Analysis of a one-phase (supercritical) simulation

In the previous example, we generated a macrostate distribution and average energy over a small range of number of particles. In this example, we demonstrate how to analyze a macrostate probability distribution and average energy from the NIST SRSW for \(T^*=1.5\). You could alternatively use the previous tutorial to generate a macrostate distribution with \(N_{max}=370\) rather than using the NIST SRSW data set. If you do use your own data, then the values will not be exactly the same due to statistical error.

We begin with canonical ensemble average properties at each value of \(N\) as well as the probability to observe this \(N\) for a given \(\mu\). From the plots below, we can estimate our most probable state is approximately \(N=310\), with an average energy of approximately \(-1250\). But there is a more rigorous way to compute grand canonical ensemble averages as described below, which will yield a more precise result and, with the help of histogram reweighting, will yield properties continuously in \(N\).

Note that this tutorial uses pyfeasst ( for analysis.

import numpy as np
import pandas as pd
from pyfeasst import macrostate_distribution

srsw = macrostate_distribution.MacrostateDistribution(
# %matplotlib inline
# %config InlineBackend.figure_format = 'svg'
# import matplotlib.pyplot as plt
# plt.plot(srsw.ln_prob(), label=r'$\ln\Pi$')
# plt.plot(srsw.dataframe()['energy'], label=r'$U$')
# plt.axvline(310, color='black')
# plt.axhline(-1250, color='black')
# plt.legend()

Note that this macrostate distribution has only one maximum and therefore only one stable phase.
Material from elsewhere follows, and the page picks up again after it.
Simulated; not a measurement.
{"formula": "RaPa2S5", "space_group": "I4/mcm", "property": "relaxed structure and formation energy", "method": {"name": "r²SCAN+rVV10", "program": "dft", "known_error": "On compounds of Pa to Cm in our tests, with or without rVV10, it missed over 50 measured formation enthalpies by 0.07 to 0.08 eV per atom and 147 volumes by 2.2% on average."}, "notes": ["A learned potential took the relaxation's first steps, and DFT finished it. No distortion of lower symmetry was looked for, except any that an order of spins or orbitals brings, so the crystal may be unstable against one.", "The values with spin–orbit coupling rest on a further run, with no atom moved and the spins started along c. All the others leave it out. With Pa to Cm we haven't tested the coupling's effect on the formation energy against measurement, and it can differ much between functionals and between programs.", "The hull is built from a list of measured and predicted phases of these elements, in the same method. Most of those were relaxed by a learned potential and then loosely by DFT, which in a few left the potential's cell as it was.", "In our tests the cohesive energies of Th to Cm missed by up to 1 eV per atom.", "A label such as S1 counts that element's sites, in the structure's order.", "The formation energy is relative to bcc Ra, tetragonal Pa and orthorhombic S₈.", "Nearly all the compounds of Ra from which the hull is built are copies of like elements' compounds, so a missing competing phase is likelier than usual.", "Few compounds of Pa have been made, so a missing competing phase is likelier than usual.", "A partly filled 5f shell has several states in r²SCAN, and a calculation can end in one that is up to 0.1 eV per atom above the lowest, with another gap and another ranking of the magnetic orders.", "The moments on protactinium are the spins alone, without the orbital moment, which opposes the spin and is usually as large or larger. The real moments on protactinium, and their order, may be quite different, or they may vanish.", "Radium and protactinium have no stable isotopes, so this crystal is radioactive.", "r²SCAN+rVV10 can give a metal moments that are too large, or that the real one lacks, and can choose the wrong order."], "caution": "Some of these results are doubtful; see the notes after them.", "values": {"formation_energy_eV_per_atom": -2.097, "energy_above_hull_meV_per_atom": 0, "cohesive_energy_eV_per_atom": 5.94, "band_gap_eV": 0.0, "states_at_fermi_level_per_eV_per_atom": 0.21, "unenhanced_sommerfeld_coefficient_mJ_per_K2_per_mol_of_atoms": 0.49, "density_g_per_cm3": 7.1, "volume_Å3_per_atom": 24.79, "magnetic_order": "ferromagnetic", "kind_of_order_is_decided_in_this_method": false, "net_moment_μB_per_formula_unit": 2.0, "formation_energy_with_spin_orbit_eV_per_atom": -2.104, "band_gap_with_spin_orbit_eV": 0.0, "states_at_fermi_level_with_spin_orbit_per_eV_per_atom": 0.47, "dimensions_of_bonding": 3, "is_polar": false, "nearest_neighbours_Å": {"Pa–S": 2.71, "Ra–S": 3.37}, "neighbours": {"Ra": "10 S (8 at 3.37 and 2 at 3.48 Å)", "Pa": "8 S (2 at 2.71, 2 at 2.84 and 4 at 2.90 Å) and 1 Pa at 3.39 Å", "S1": "4 Pa at 2.84 Å and 2 Ra at 3.48 Å", "S2": "3 Pa (1 at 2.71 and 2 at 2.90 Å) and 2 Ra at 3.37 Å"}, "lowest_mixture_of_other_formulas": [{"formula": "RaPaS3", "space_group": "Pnma", "share_of_atoms": 0.625, "formation_energy_eV_per_atom": -2.145, "structure_is_by_analogy": true}, {"formula": "PaS2", "space_group": "P-62m", "share_of_atoms": 0.375, "formation_energy_eV_per_atom": -1.935, "structure_is_by_analogy": true}], "energy_above_that_mixture_meV_per_atom": -31}, "structure": {"cell": {"a": 7.55, "c": 13.914}, "sites": [["Ra", "4a", 0, 0, 0.25], ["Pa", "8h", 0.1586, 0.6586, 0], ["S", "4c", 0, 0, 0], ["S", "16l", 0.1471, 0.6471, 0.3745]], "relaxed_in": "r²SCAN+rVV10", "before_relaxation": {"source": "a guess, made by putting other elements into another crystal's structure, with its cell estimated from like compounds, by learned potentials and a fit to DFT's volumes", "space_group": "I4/mcm", "cell": {"a": 7.62, "c": 13.907}, "sites": [["Ra", "4a", 0, 0, 0.25], ["Pa", "8h", 0.1573, 0.6573, 0], ["S", "4c", 0, 0, 0], ["S", "16l", 0.1491, 0.6491, 0.3733]]}}, "notes_on_the_results": {"notes": ["The states at the Fermi level are averaged over about 0.1 eV. Its bands overlap so little that this average may be what gives it most of them, so they and the Sommerfeld coefficient are only rough.", "Through its 10 S, Ra shares faces with 8 Pa, edges with 4 Ra, and corners with 2 Ra and 8 Pa. Through its 8 S, Pa shares faces with 4 Ra and 5 Pa, and corners with 4 Ra and 2 Pa.", "Another structure of this formula, one built by analogy with a form of BaU₂S₅, in space group P2_1/c, lies 18 meV per atom above the crystal.", "The relaxed crystal is itself among the listed phases, one built by analogy with a form of BaPa₂S₅.", "The magnetic order is undecided, since the lowest states are too close to rank with confidence.", "Any gap is under 0.05 eV, as the valence and conduction bands touch or nearly do. r²SCAN puts the filled 5f levels of protactinium too high and the empty ones too low, which can close a gap, and then makes its magnetic order unreliable.", "With spin–orbit coupling it has no gap, as the valence and conduction bands, of both spins together, touch. Without it there is none, as they touch."]}, "run_times": {"relaxation_and_ground_state": ["The learned potential PET-MAD, first guess at the structure, which DFT may not use (16 atoms): 26 s on 4 vCPUs (Intel Xeon).", "r²SCAN+rVV10 single point, 2 runs (16 atoms): 51 s (147 k-points, light settings) and 2.5 min (3×3×3 k-mesh, spin-polarised) on 4 vCPUs (Intel Xeon).", "r²SCAN+rVV10 single point, 15 runs (spin-polarised): from 56 s (16 atoms, 147 k-points, light settings) to 6.7 min (32 atoms, 128 k-points) on 16 vCPUs (Intel Xeon), summing to 40 min.", "r²SCAN+rVV10 relaxation, 2 runs (spin-polarised): 3.3 min (16 atoms, 5×5×5 k-mesh, 7 steps) and 8.9 min (32 atoms, 32 k-points, 5 steps) on 16 vCPUs (Intel Xeon).", "r²SCAN+rVV10 single point with band energies, 5 runs (16 atoms, 256 k-points, spin-polarised): from 1.9 min (bands at 6 k-points) to 2.7 min (bands at 199 k-points) on 16 vCPUs (Intel Xeon), summing to 12 min.", "r²SCAN+rVV10 single point with density of states (16 atoms, 75 k-points, 600-point k-mesh for the density of states, spin-polarised): 90 s on 16 vCPUs (Intel Xeon).", "r²SCAN+rVV10+SOC single point with density of states (16 atoms, 75 k-points, 600-point k-mesh for the density of states): 5.6 min on 16 vCPUs (Intel Xeon).", "r²SCAN+rVV10+SOC single point with band energies (16 atoms, 75 k-points, bands at 13 k-points): 3.2 min on 16 vCPUs (Intel Xeon).", "Together these used 20 vCPU-hours."]}}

The next tutorial will consider a lower temperature with phase separation.

Grand canonical ensemble averages

For a macrostate of the number of particles, \(N\), the canonical ensemble average of some extensive quantity, \(A\), from a flat histogram simulation is computed as follows:

\[\langle A\rangle_{NVT}(N) = \frac{\sum_{i=0}^{N_{trial}} A(i) \delta(n_i - N)}{\sum_{i=0}^{N_{trial}} \delta(n_i - N)},\]

where \(\delta\) is the Dirac delta function. Instead of only utilizing the canonical ensemble averages at only discrete values of the macrostate, one should instead compute a grand canonical ensemble average using the macrostate probability distribution, \(\Pi\), and all of the canonical ensemble averages in the range \(N \epsilon (N_{min}, N_{max})\), or \((0, 370)\) in this example.

Thus, grand canonical ensemble averages are defined as:

\[\langle A \rangle_{\mu VT}(\langle N\rangle_{\mu VT}) = \sum_{n=N_{min}}^{N_{max}}\langle A \rangle_{NVT}(n)\Pi(n; \mu)\]


\[\langle N\rangle_{\mu VT} = \sum_{n=N_{min}}^{N_{max}} n\Pi(n; \mu)\]

The grand canonical averaged quantity, \(A\), must be extensive. To obtain an intensive quantity, divide \(\langle A\rangle_{\mu VT}\) by \(\langle N\rangle_{\mu VT}\).

As an example, \(\langle N\rangle_{\mu VT}\) and \(\langle U\rangle_{\mu VT}\) are computed as:

N_muvt = srsw.average_macrostate()
print('N =', N_muvt)
assert abs(N_muvt - 310.41794218796804) < 1e-8
assert N_muvt == (np.exp(srsw.ln_prob()) * srsw.macrostates()).sum()

U_muvt = srsw.ensemble_average('energy')
print('U =', U_muvt)
assert abs(U_muvt - -1241.6148817462101) < 1e-8
assert U_muvt == (np.exp(srsw.ln_prob()) * srsw.dataframe()['energy']).sum()
N = 310.41794218796815
U = -1241.6148817462106

Now that the grand canonical ensemble averages are computed for the particular value of the chemical potential, \(\mu\), the macrostate distribution can be reweighted to different chemical potentials, \(\mu\). Thus, with a continuous variation in \(\mu\) one can also obtain a continuous variation in the grand canonical ensemble averages, within the limits of \(N_{min}\), \(N_{max}\).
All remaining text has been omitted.